Monday, January 20, 2014

Did I commit that transaction?

“Hey, can you run this for me in prod?”

There are many reasons the wording in this request is a red flag/indicator of broken processes, but let’s put those aside for a moment.
The dev that asked you to run this query may have a legitimate reason.

Let’s say you check the estimated execution plan, and the query seems to be low-impact, and unlikely to cause blocking.  You run the query.  Yep, it only modified a few rows and ran in less than a second.  A few minutes later an alert indicates that the query has become a long running statement and is still active.

What the wha…?!?

It turns out there were two BEGIN TRAN statements in the t-sql, and a COMMIT was only executed once.  The transaction is still open – uncommitted!

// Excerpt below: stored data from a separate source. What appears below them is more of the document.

Relaxed structures from a DFT study of the coincidence interface of tetragonal MoSi2(110) with Ta-terminated WC-type TaN(0001)

They can include metastable forms and reference structures, such as a clean host or a free molecule. Learned potentials proposed many of the starting structures, and made any amorphous part.

A slab (Mo19N27Si38Ta36), relaxed in r2SCAN with the first 18 atoms held:
120
Lattice="9.0347 0 0 4.4959 7.8367 0 0 0 30.8617" pbc="T T F"
N 0 0 23.419
N 3.012 0 23.419
N 6.023 0 23.419
N 1.499 2.612 23.419
N 4.51 2.612 23.419
N 7.522 2.612 23.419
N 2.997 5.224 23.419
N 6.009 5.224 23.419
N 9.02 5.224 23.419
Ta 3.007 1.741 24.862
Ta 6.018 1.741 24.862
Ta 9.03 1.741 24.862
Ta 4.505 4.354 24.862
Ta 7.517 4.354 24.862
Ta 10.529 4.354 24.862
Ta 6.004 6.966 24.862
Ta 9.016 6.966 24.862
Ta 12.027 6.966 24.862
Si 4.139 1.104 5.166
Si 8.655 1.104 5.157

In the future you can guard against this scenario by just checking @@TRANCOUNT after the commit and the time of the commit.  If @@TRANCOUNT has a non-zero value, a transaction is still open.

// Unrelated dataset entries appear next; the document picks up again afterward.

O -3.949 18.912 0.362
O -3.944 21.82 0.361
Al -2.109 7.38 0.984
Al -2.117 10.226 0.997
Al -8.019 11.639 1.002
Al -2.126 13.106 1.013
Al -2.129 16.009 1.016
Al -2.127 18.918 1.008
Hf -2.087 4.365 1.099
O -0.262 7.27 1.335
O -6.182 8.737 1.323
O -0.276 10.2 1.321
O -6.181 11.642 1.324
O -0.28 13.107 1.329
O -6.18 14.549 1.322
O -0.276 16.007 1.304
O -6.183 17.456 1.323
O -0.282 18.905 1.325
O -6.178 20.365 1.324
O -0.097 4.365 1.377
Al 0.778 2.857 1.64
Al 0.776 5.874 1.641
Al -5.247 7.285 1.613
Al 0.662 8.749 1.614
Al -5.242 10.19 1.612
Al 0.662 11.653 1.616
Al -5.243 13.094 1.611
Al 0.666 14.556 1.623
Al -5.242 16.003 1.604
Al 0.665 17.458 1.621
Al -5.242 18.91 1.604
Al -5.232 21.815 1.609
O -2.421 8.778 2.135
O -2.436 11.658 2.139
O -2.441 14.559 2.143
O -2.441 17.461 2.141
O -2.439 20.369 2.131
O -2.461 5.978 2.22
O 1.072 8.74 3.319
O -4.833 10.182 3.317
O 1.072 11.645 3.32
O -4.834 13.089 3.317
O 1.07 14.553 3.324
O -4.848 16.004 3.313
O 1.068 17.452 3.323
O 1.053 20.352 3.311
O 1.086 2.897 3.352
O 1.085 5.836 3.352
Al -2.027 8.755 3.846
Al -2.029 11.651 3.845
Al -2.022 14.551 3.844
Al -2.024 17.457 3.842
O -1.086 10.201 4.133
O -6.991 11.631 4.128
O -1.084 13.099 4.131
O -6.987 14.536 4.13
O -1.084 16.005 4.126
O -1.072 7.311 4.154
Al -5.141 14.54 4.446
Al 0.764 4.367 4.469
Al 0.764 7.296 4.473
Al 0.752 10.194 4.456
Al -5.15 11.635 4.453
Al 0.753 13.095 4.456
Al 0.753 15.998 4.459
Al 0.744 18.898 4.451
O -3.321 8.727 5.087
O 2.58 10.187 5.088
O -3.321 11.639 5.089
O 2.584 13.092 5.086
O -3.312 14.543 5.086
O 2.586 15.998 5.09
O 0.583 5.816 5.819
O 0.595 8.732 5.82
O 0.593 11.64 5.819
O -5.311 13.092 5.815
O 0.594 14.547 5.815
Al 2.426 8.727 6.448
Al -3.482 10.186 6.448
Al 2.424 11.636 6.439
Al 2.427 14.538 6.442
O -1.64 10.183 6.782
O -1.64 13.094 6.784
Al -0.708 8.722 7.053
Al -0.7 11.638 7.064
O 2.104 7.274 7.586
O 2.108 10.183 7.579
O 2.107 13.087 7.577
Al 2.519 7.262 9.288
Al 2.531 10.164 9.268

A periodic cell (Al75HfO114, net moment 1 μB), relaxed in r2SCAN:
190
Lattice="1.3651 11.64 -5.4524 -10.4439 5.82 -5.4524 3.1743 7.275 10.9047" pbc="T T T"
Al -8.397 17.436 -9.287
O -8.023 11.632 -7.586
O -8.006 14.547 -7.585
O -8.003 17.458 -7.577
Al -5.209 13.086 -7.073
Al -5.205 16.004 -7.068
O -4.277 11.627 -6.787
O -4.271 14.541 -6.789
Al -8.326 13.093 -6.457
Al -2.437 14.512 -6.466
Al -8.335 10.182 -6.45
Al -8.323 16.006 -6.449
O -6.498 10.179 -5.823
O -0.585 11.597 -5.828
O -6.499 13.091 -5.826
O -6.492 16.004 -5.816
O -6.495 18.914 -5.805
O -8.467 8.717 -5.1
O -2.585 10.163 -5.095
O -8.47 11.647 -5.102
O -2.604 13.045 -5.111
O -8.485 14.559 -5.088
O -2.702 16.004 -5.086
Al -6.652 5.814 -4.458
Al -6.645 8.727 -4.467
Al -0.742 10.132 -4.461
Al -6.646 11.636 -4.468
Al -0.731 12.966 -4.495
Al -6.673 14.541 -4.462
Al -6.67 17.475 -4.453
Al -6.65 20.374 -4.439
O -4.817 8.729 -4.138
O 1.106 10.165 -4.133
O -4.819 11.63 -4.134
O 1.125 13.081 -4.125
O -4.845 14.515 -4.137
O -4.84 17.494 -4.133
Al -3.881 7.275 -3.852
Al -3.874 10.18 -3.848
Al -3.875 13.081 -3.845
Al -3.999 16.004 -3.833
O -6.972 4.36 -3.323
O -6.978 7.275 -3.328
O -1.064 8.703 -3.32
O -6.984 10.184 -3.331
O -1.047 11.556 -3.328
O -6.993 13.086 -3.326
O -1.12 14.226 -3.257
O -6.958 16.006 -3.32
O -6.979 18.922 -3.307
O -6.965 21.831 -3.309
O -3.468 4.364 -2.108
O -3.488 7.296 -2.148
O -9.327 8.718 -2.105
O -3.485 10.195 -2.141
O -3.503 13.095 -2.133
O -3.523 16.005 -2.15
O -3.499 18.919 -2.131
Al -0.673 2.897 -1.599
Al -0.674 5.834 -1.601
Al -6.584 7.282 -1.615
Al -0.649 8.744 -1.62
Al -6.579 10.192 -1.621
Al -0.649 11.662 -1.621
Al -6.585 13.097 -1.616
Al -0.671 14.585 -1.588
Al -6.582 16.007 -1.604
Al -0.671 17.434 -1.59
Al -6.571 18.919 -1.604
Al -6.563 21.824 -1.606
O 0.244 4.365 -1.284
O -5.639 5.828 -1.337
O 0.279 7.283 -1.323
O -5.646 8.739 -1.338
O 0.285 10.197 -1.323
O -5.644 11.645 -1.33
O 0.289 13.114 -1.296
O -5.647 14.55 -1.324
O 0.35 16.009 -1.271
O -5.643 17.46 -1.315
O -5.631 20.371 -1.316
Al -3.804 5.857 -1.014
Al -3.809 8.751 -1.01
Al -3.801 11.649 -1.002
Al 2.118 13.096 -0.978
Al -3.806 14.549 -0.997
Al -3.801 17.464 -0.997
Al -3.787 20.371 -1
O -1.979 2.8 -0.37
O -1.98 5.93 -0.371
O -1.952 8.776 -0.382
O -7.848 10.192 -0.35
O -1.954 11.662 -0.376
O -7.859 13.109 -0.351
O -1.97 14.56 -0.354
O -1.971 17.455 -0.356
O -3.97 7.326 0.339
O -3.952 10.211 0.353
O 1.961 11.644 0.375
O -3.953 13.103 0.362
O 1.975 14.552 0.387
O -3.96 16.006 0.36
O -3.952 18.913 0.365
O -3.939 21.817 0.361
Al -2.098 7.407 0.953
Al -2.109 10.243 0.985
Al -8.014 11.648 1.01
Al -2.117 13.116 0.993
Al -2.128 16.008 0.999
Al -2.121 18.91 0.992
Hf -2.174 4.367 1.253
O -0.242 7.29 1.326
O -6.179 8.744 1.328
O -0.265 10.209 1.319
O -6.177 11.648 1.329
O -0.275 13.11 1.332
O -6.18 14.552 1.33
O -0.282 16.006 1.33
O -6.186 17.457 1.333
O -0.283 18.905 1.324
O -6.177 20.362 1.327
O -0.138 4.366 1.399
Al 0.749 2.865 1.642
Al 0.75 5.868 1.643
Al -5.237 7.291 1.61
Al 0.673 8.758 1.619
Al -5.236 10.195 1.609
Al 0.667 11.66 1.619
Al -5.239 13.1 1.612
Al 0.67 14.559 1.616
Al -5.244 16.005 1.613
Al 0.664 17.456 1.61
Al -5.241 18.908 1.611
Al -5.227 21.809 1.61
O -2.413 8.818 2.119
O -2.429 11.671 2.131
O -2.444 14.558 2.136
O -2.448 17.458 2.132
O -2.435 20.366 2.124
O -2.487 6.148 2.194
O 1.115 5.84 3.349
O 1.073 8.741 3.327
O -4.835 10.186 3.317
O 1.07 11.643 3.327
O -4.834 13.094 3.319
O 1.068 14.547 3.324
O -4.849 16.007 3.32
O 1.062 17.447 3.317
O 1.052 20.346 3.306
Al -2.019 8.716 3.828
Al -2.025 11.634 3.838
Al -2.027 14.542 3.837
Al -2.036 17.448 3.833
O -1.088 10.181 4.134
O -6.985 11.635 4.131
O -1.088 13.09 4.132
O -6.988 14.544 4.134
O -1.093 15.998 4.125
O -1.078 7.265 4.152
Al 0.734 18.893 4.445
Al 0.795 4.369 4.479
Al 0.752 7.284 4.475
Al 0.747 10.189 4.465
Al -5.146 11.636 4.453
Al 0.75 13.094 4.461
Al -5.147 14.544 4.452
Al 0.747 15.996 4.454
O -3.317 8.722 5.077
O 2.577 10.189 5.099
O -3.316 11.634 5.085
O 2.581 13.093 5.097
O -3.315 14.541 5.084
O 2.585 15.992 5.09
O 0.609 5.829 5.84
O 0.592 8.733 5.825
O 0.59 11.639 5.828
O -5.303 13.084 5.815
O 0.591 14.543 5.816
Al -3.476 10.18 6.442
Al 2.424 8.731 6.457
Al 2.42 11.635 6.46
Al 2.425 14.531 6.452
O -1.638 10.185 6.784
O -1.638 13.088 6.784
Al -0.711 8.72 7.054
Al -0.696 11.636 7.08
O 2.113 7.28 7.594
O 2.106 10.183 7.597
O 2.105 13.087 7.596
Al 2.526 7.268 9.292

A periodic cell (Al75HfO114, charge -1), relaxed in r2SCAN:
190
Lattice="1.3651 11.64 -5.4524 -10.4439 5.82 -5.4524 3.1743 7.275 10.9047" pbc="T T T"
Al -8.44 14.547 -9.299
Al -8.425 17.455 -9.307
O -8.014 11.638 -7.598
O -8.041 14.53 -7.604
O -8.039 17.45 -7.606
Al -5.189 13.108 -7.047
Al -5.201 16.014 -7.047
O -4.267 11.639 -6.778
O -4.256 14.562 -6.771
Al -8.325 10.189 -6.462
Al -8.333 13.091 -6.454
Al -8.347 15.984 -6.479
Al -2.422 14.57 -6.426
O -6.556 15.962 -5.88
O -6.559 18.942 -5.881
O -6.494 10.187 -5.827
O -0.603 11.647 -5.813
O -6.494 13.09 -5.823
O -8.485 8.732 -5.101
O -2.591 10.193 -5.08
O -8.482 11.634 -5.098
O -2.59 13.108 -5.068
O -8.496 14.526 -5.106
O -2.562 16.008 -5.103
Al -6.654 8.734 -4.457
Al -0.763 10.186 -4.453
Al -6.646 11.649 -4.464
Al -0.755 13.096 -4.453
Al -6.639 14.562 -4.48
Al -6.742 17.453 -4.507
Al -6.641 20.343 -4.48
Al -6.649 5.83 -4.442
O -4.99 17.452 -4.441
O -4.814 8.749 -4.13
O 1.076 10.184 -4.139
O -4.81 11.677 -4.127
O 1.091 13.088 -4.148
O -4.819 14.627 -4.125
Al -3.877 7.294 -3.831
Al -3.884 10.214 -3.829
Al -3.89 13.169 -3.81
Al -3.858 16.18 -3.798
Al -3.859 18.725 -3.801
O -7.051 15.992 -3.352
O -7.053 18.916 -3.351
O -6.968 4.377 -3.31
O -6.974 7.286 -3.322
O -1.067 8.725 -3.323
O -6.969 10.191 -3.327
O -1.068 11.635 -3.318
O -6.975 13.095 -3.328
O -1.024 14.542 -3.325
O -6.979 21.811 -3.33
O -3.355 15.61 -2.157
O -3.36 19.298 -2.161
O -3.437 4.368 -2.132
O -3.443 7.273 -2.138
O -3.481 10.15 -2.121
O -3.493 12.992 -2.103
Al -6.643 15.962 -1.653
Al -6.642 18.951 -1.653
Al -0.664 5.813 -1.618
Al -6.575 7.263 -1.604
Al -0.673 8.716 -1.613
Al -6.571 10.164 -1.617
Al -0.677 11.627 -1.608
Al -6.576 13.07 -1.621
Al -0.687 14.536 -1.607
Al -6.585 21.843 -1.621
O -5.599 5.822 -1.413
O -5.746 17.457 -1.407
O 0.282 4.362 -1.341
O 0.271 7.265 -1.335
O -5.632 8.716 -1.33
O 0.261 10.171 -1.335
O -5.645 11.616 -1.314
O 0.26 13.082 -1.332
O -5.664 14.535 -1.32
O 0.296 15.963 -1.311
Hf -3.69 17.455 -1.344
O -5.666 20.381 -1.325
Al -3.776 5.819 -0.99
Al -3.794 8.696 -0.973
Al -3.8 11.573 -0.973
Al 2.095 13.097 -1.032
Al -3.805 14.409 -0.929
Al -3.804 20.5 -0.937
O -1.948 2.904 -0.366
O -1.936 5.818 -0.363
O -1.947 8.725 -0.358
O -7.866 10.177 -0.376
O -7.863 13.079 -0.364
O -1.823 17.461 -0.368
O -1.952 11.606 -0.344
O -1.92 14.478 -0.308
O -3.928 7.264 0.349
O 1.923 11.631 0.333
O 1.947 14.557 0.349
O -3.953 10.153 0.386
O -3.954 13.034 0.395
O -3.92 15.882 0.379
O -3.921 19.032 0.377
O -3.956 21.874 0.384
Al -2.111 4.364 0.996
Al -2.105 7.275 0.998
Al -2.102 10.172 1.006
Al -8.02 11.622 0.996
Al -2.091 13.072 1.022
Al -2.109 15.969 1.009
Al -2.11 18.952 1.007
O -0.259 4.363 1.297
O -0.253 7.279 1.319
O -6.187 8.637 1.322
O -0.255 10.179 1.332
O -6.186 11.588 1.33
O -0.254 13.085 1.348
O -6.181 14.522 1.326
O -0.268 15.999 1.347
O -6.147 17.449 1.282
O -0.268 18.927 1.345
O -6.19 20.363 1.311
Al 0.657 2.905 1.592
Al 0.669 5.817 1.602
Al 0.685 8.727 1.617
Al -5.261 10.097 1.636
Al 0.676 11.631 1.624
Al -5.261 13.05 1.624
Al 0.681 14.546 1.615
Al -5.226 15.978 1.593
Al 0.662 17.463 1.62
Al -5.226 18.918 1.592
O -2.385 8.733 2.136
O -2.412 11.627 2.149
O -2.436 17.461 2.11
O -2.328 5.82 2.151
O -2.416 14.527 2.16
O -2.414 20.394 2.157
O 1.054 2.912 3.293
O 1.044 5.816 3.321
O 1.087 8.735 3.33
O -4.858 10.276 3.34
O 1.074 11.638 3.334
O -4.843 13.118 3.323
O 1.068 14.553 3.33
O -4.837 16.009 3.307
O 1.066 17.468 3.328
O 1.068 20.378 3.336
Al -1.891 5.822 3.839
Al -2.034 17.465 3.825
Al -2.041 8.743 3.851
Al -2.028 11.642 3.857
Al -2.02 14.55 3.859
O -1.057 7.316 4.148
O -1.085 10.192 4.141
O -7.014 11.657 4.135
O -1.085 13.094 4.141
O -6.997 14.553 4.122
O -1.092 16.014 4.128
Al 0.76 4.343 4.456
Al 0.768 7.282 4.465
Al 0.743 10.185 4.469
Al -5.161 11.691 4.465
Al 0.744 13.096 4.466
Al -5.153 14.568 4.451
Al 0.746 16.013 4.46
Al 0.742 18.927 4.47
O -3.284 8.799 5.14
O 2.572 10.175 5.096
O -3.317 11.667 5.102
O 2.567 13.103 5.09
O -3.32 14.559 5.091
O 2.571 16.016 5.086
O 0.587 5.819 5.82
O 0.598 8.732 5.832
O 0.598 11.643 5.824
O -5.315 13.109 5.816
O 0.587 14.558 5.822
Al 2.438 11.635 6.444
Al 2.418 14.549 6.448
Al 2.428 8.723 6.454
Al -3.459 10.209 6.473
O -1.62 10.207 6.797
O -1.629 13.11 6.77
Al -0.696 8.744 7.081
Al -0.687 11.661 7.078
O 2.107 7.266 7.584
O 2.125 10.184 7.581
O 2.122 13.085 7.577
Al 2.494 7.287 9.295
Al 2.509 10.188 9.291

Placing the following two commented lines in SQLfile.sql or pasting the second line at the end of the query can help:

--BEGIN TRAN
[paste query to be executed here, and uncomment the above line if the query modifies data and lacks a BEGIN TRAN]

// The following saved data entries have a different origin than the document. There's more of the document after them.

Relaxed structures from a DFT study of these cases:
- an O vacancy near the interface of amorphous HfO2 on amorphous In2O3
- an O vacancy with added 2 H near the interface of amorphous HfO2 on amorphous In2O3

They can include metastable forms and reference structures, such as a clean host or a free molecule. Learned potentials proposed many of the starting structures, and made any amorphous part.

A periodic cell (H2Hf40In52O157, charge +3, net moment 1 μB), relaxed in HSE06:
251
Lattice="11 0 0 0 11 0 0 0 26.2338" pbc="T T T"
O 10.875 9.477 0.026
Hf 7.712 8.098 0.281
O 5.758 9.437 0.321
O 10.967 4.514 0.413
Hf 5.547 5.494 0.354
O 9.517 7.176 0.352
O 3.84 6.428 0.517
O 1.025 0.844 0.563
In 9.81 0.207 0.669
In 1.754 5.655 0.663
O 7.716 0.83 0.754
O 2.695 3.658 0.992
O 2.718 9.731 1.097
In 5.704 0.333 1.42
In 0.74 2.867 1.398
In 4.152 8.288 1.357
O 3.771 1.287 1.61
O 6.505 7.084 1.615
O 8.633 9.348 1.714
O 9.884 1.952 1.929
In 10.734 8.338 1.925
In 7.923 2.839 2.049
O 5.559 4.609 2.127
O 1.537 7.274 2.082
In 2.095 0.179 2.458
O 6.097 2.018 2.642
In 4.186 3.083 2.708
O 0.985 4.793 2.893
O 8.227 4.669 3.15
O 0.217 10.173 3.08
O 1.337 1.98 3.296
O 5.629 10.244 3.315
In 6.489 5.976 3.44
O 4.213 7.591 3.357
In 7.487 9.285 3.396
In 10.141 5.365 3.619
In 2.353 6.488 3.807
O 10.088 7.46 3.772
In 10.279 1.498 3.97
O 8.239 2.005 4.112
O 3.469 4.559 4.167
O 7.222 7.604 4.452
O 2.67 10.612 4.533
In 6.321 1.017 4.603
In 1.568 3.644 4.644
O 4.338 2.082 4.671
O 10.419 3.48 4.821
In 4.212 9.118 4.814
In 0.786 9.624 5.041
O 7.862 10.476 5.028
O 2.224 8.082 5.306
In 8.204 3.7 5.367
O 6.343 5.112 5.409
O 1.281 5.619 5.584
In 8.977 7.564 5.642
O 10.716 0.502 5.716
O 9.195 5.534 5.689
In 4.749 3.807 5.825
In 3.191 0.948 6.148
O 6.675 2.508 6.217
O 5.089 10.832 6.218
O 1.818 2.597 6.429
O 10.382 8.935 6.502
O 4.639 8.04 6.592
In 9.009 10.598 6.697
In 10.747 4.944 6.963
In 2.574 6.779 6.995
In 5.994 6.457 7.1
O 7.591 7.929 7.173
O 4.155 5.317 7.251
O 4.199 2.452 7.494
In 0.332 1.647 7.552
O 9.724 3.161 7.569
O 1.903 10.978 7.672
In 5.715 9.469 7.818
In 6.006 1.482 7.874
O 7.415 10.867 8.113
O 1.514 5.066 8.172
O 10.076 6.465 8.289
O 10.145 0.145 8.422
In 2.953 3.704 8.564
O 7.263 5.268 8.649
In 0.416 9.35 8.584
O 1.769 7.749 8.675
In 8.283 7.228 9.039
O 4.734 0.077 9.075
O 5.881 7.818 9.072
O 1.497 2.261 9.404
In 8.682 3.604 9.37
In 2.687 0.465 9.635
O 6.617 2.52 9.602
In 0.612 6.108 9.711
O 9.571 8.894 9.689
In 8.664 10.882 9.988
H 3.116 7.781 10.103
O 4.008 4.332 10.208
O 10.318 4.518 10.247
In 5.992 4.614 10.173
O 1.338 10.102 10.438
O 9.301 1.903 10.661
In 5.616 0.985 10.877
O 6.712 10.154 10.928
O 3.439 7.779 11.032
In 0.324 2.92 11.097
In 5.754 8.2 11.086
O 7.842 7.378 11.161
O 3.635 1.283 11.364
O 7.671 4.354 11.437
O 0.426 7.244 11.452
O 1.643 4.829 11.552
O 5.58 6.135 11.668
In 9.609 8.292 11.784
In 1.817 8.8 11.948
In 3.593 5.497 11.986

After successfully running the t-sql, commit the transaction with the below statement by selecting and executing the remainder of the line after the two dashes:

--COMMIT;SELECT @@TRANCOUNT [Open Transactions], Getdate() [timestamp]

A zero value in the Open Transactions column indicates this session has committed the transaction, and the timestamp lets you know when the transaction was committed, just in case you return to this session later on.